Reducing Agents: When Abstractions Break

In the past few months, I’ve been noticing more things that lead me to believe there’s something incomplete about how I think about beliefs, motives, and agents. There’s been one too many instances of me wondering, “Yeah, but but what do you really believe?” or “Is that what you really want?”

This post is the first in a series where I'm going to apply More Dakka to a lot of Lesswrong ideas I was already familiar with, but hadn’t quite connected the dots on.

Here are the main points:

Agents are an abstraction for making predictions more quickly.
In what contexts does this abstraction break down?
What model should be used in places where it does break down?

Relevant LW posts (will also be linked throughout)

Reductionism 101

Blue Minimizing Robot

Adaptation-Executors, Not Fitness-Maximizers

Abstractions

Abstraction) is awesome. Being able to make quality high level abstractions is like a super power that bends the universe to your will. Think of an abstraction as a model. A given abstraction has its ontologically basic building blocks defined, as well as the rules that govern their interactions.
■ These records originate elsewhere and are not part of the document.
| formula | system | method | interatomic W-F distance in the activated complex (bond made by the reaction) [angstrom] | W-F interatomic distance at the saddle point, shorter of two bonds the reaction breaks [angstrom] | r‡(W-F), longer of two cleaved bonds [angstrom] | minimum possible magnitude of the TS imaginary frequency [1/cm] |
|---|---|---|---|---|---|---|
| F-covered W(110) (8.0 F atoms per nm² on the terrace) | etch step *WO2 + *F → WO2F(g) (the W is an adatom, and takes F from the terrace), periodic surface cell, 1.13 nm² in area | r2SCAN+rVV10 | 2.94 | 2.88 | 3.28 | 159 |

DFT results

Si(111), with one CH3 on each top Si atom, recoil ejection of Si(CH3) from the surface, kick along the outward normal to the group Si(CH3) as a whole, which has 3 Si-Si bonds to the surface and whose Si lies 2.30 Å below the highest atom, 1.15 nm² cell at 0 K, one trajectory after a recoil of 8.971 eV; r²SCAN molecular dynamics; mag. moment on the Si(CH3) (atomic spheres, 120.76 fs) 0.30 Bohr magnetons; mag. moment on the Si(CH3) (atomic spheres, 152.26 fs) 0.31 Bohr magnetons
Calculated properties

compound	symmetry	case	method	remark	result
beta-Si3N4	P63/m	cadmium replacing silicon, charge state -2	r2SCAN meta-GGA	such values missed their lab check	average change in nitrogen 1s binding energy from its perfect-crystal value for 4 atoms 2.1 Å from the defect center (initial-state approximation) -2.46 eV; initial-state shift in N 1s core-electron binding energy (ΔCEBE) from its perfect-crystal value, for a single atom 3.0 Å from the defect center -0.83 eV; initial-state shift in N 1s core-electron binding energy (ΔCEBE) from its perfect-crystal value, for a single atom 3.2 Å from the defect center -0.84 eV; initial-state shift in N 1s core-electron binding energy (ΔCEBE) from its perfect-crystal value, for a single atom 3.4 Å from the defect center -0.82 eV
GaN	-	arsenic replacing nitrogen adjacent to a hydrogen interstitial defect, charge state +1	r2SCAN meta-GGA	such values missed their lab check	initial-state shift in N 1s core-electron binding energy (ΔCEBE) from its perfect-crystal value, for a single atom 2.2 Å from the defect center 0.94 eV; average change in nitrogen 1s binding energy from its perfect-crystal value for 2 atoms 2.9 Å from the defect center (initial-state approximation) 0.38 eV; average change in nitrogen 1s binding energy from its perfect-crystal value for 2 atoms 3.0 Å from the defect center (initial-state approximation) 0.61 eV; initial-state shift in N 1s core-electron binding energy (ΔCEBE) from its perfect-crystal value, for a single atom 3.5 Å from the defect center 0.34 eV; initial-state shift in N 1s core-electron binding energy (ΔCEBE) from its perfect-crystal value, for a single atom 4.2 Å from the defect center 0.57 eV
AlN	-	phosphorus replacing nitrogen, charge state 0	r2SCAN meta-GGA	such values missed their lab check	nitrogen 1s initial-state chemical shift in binding energy, referenced to the perfect lattice and averaged over the 3 atoms in the lower-valued of 2 distinct sets lying 3.2 Å from the centre of the defect -0.12 eV; initial-state N 1s core-level binding energy shift relative to the pristine crystal, averaged over 7 atoms at 3.2 Å from the defect center (higher value of 2 inequivalent site types at that distance) -0.02 eV; initial-state shift in N 1s core-electron binding energy (ΔCEBE) from its perfect-crystal value, for a single atom 4.9 Å from the defect center 0.23 eV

Imagine a universe where 2x6 Lego bricks are the base level of reality. They connect to each other just like they do in our universe, but they do so axiomatically, not because of friction or anything. In this universe, we might make a higher level abstraction by defining a handful of multi-brick structures to be ontologically basic. You lose some of the resolution of having 2X6’s as your basis, but it also doesn’t take as long to make large things.

That’s the fundamental trade-off of abstractions. Each time you hop up a layer, you lose some detail (and thus, model accuracy) but you gain simplicity in computation. You could talk about a complex system like a computer on the quark level, but the computational time would be silly. Same for the atom or molecule layer. There’s a sparkle of hope when you get to the level of transistor being basic. Now you can quickly talk about tons of cool stuff, but talking about an entire computer is still out of your reach. Hop up to logic gates. Hop up to basic components like adders, multiplexers, and flip-flops. Now we've reached a level where you could actually design a useful piece of hardware that does something. Hop up to registers and ALU’s. Make the awesome leap to having a 16-bit CPU that can be programmed in assembly. Keep going all the way up until it’s possible to say, “Did you see Kevin’s skiing photos on facebook?”

Each time we hopped a layer of abstraction, we decided to simplify our models by ignoring some details. Luckily for us, many brave souls have pledged their lives to studying the gaps between layers of abstractions. There’s someone who works on how to make transistors closer to ontologically basic things. On the flip side, there’s someone with the job of knowing how transistors really work, so they can design circuits where it truly doesn’t matter that transistors aren’t basic. The rest of us can just hang-out and work on our own level of abstraction, care free and joyful.

For something like computers, lots of smart people have put lots of thought into each layer of abstraction. Not to say that computer engineering abstractions are the best they can be, but to make the point that you don’t get good abstractions for free. Most possible next level abstractions you could make would suck. You only get a nice abstraction when you put in hard work. And even then, abstractions are always leaky (except maybe in math where you declare your model to have nothing to do with reality)

The thing that’s really nice about engineering abstractions is that they are normally completely specified. Even if you don’t know how the IEEE defines floating point arithmetic, there is a canonical version of “what things mean”. In engineering, looking up definitions is often a totally valid and useful ways to resolve arguments.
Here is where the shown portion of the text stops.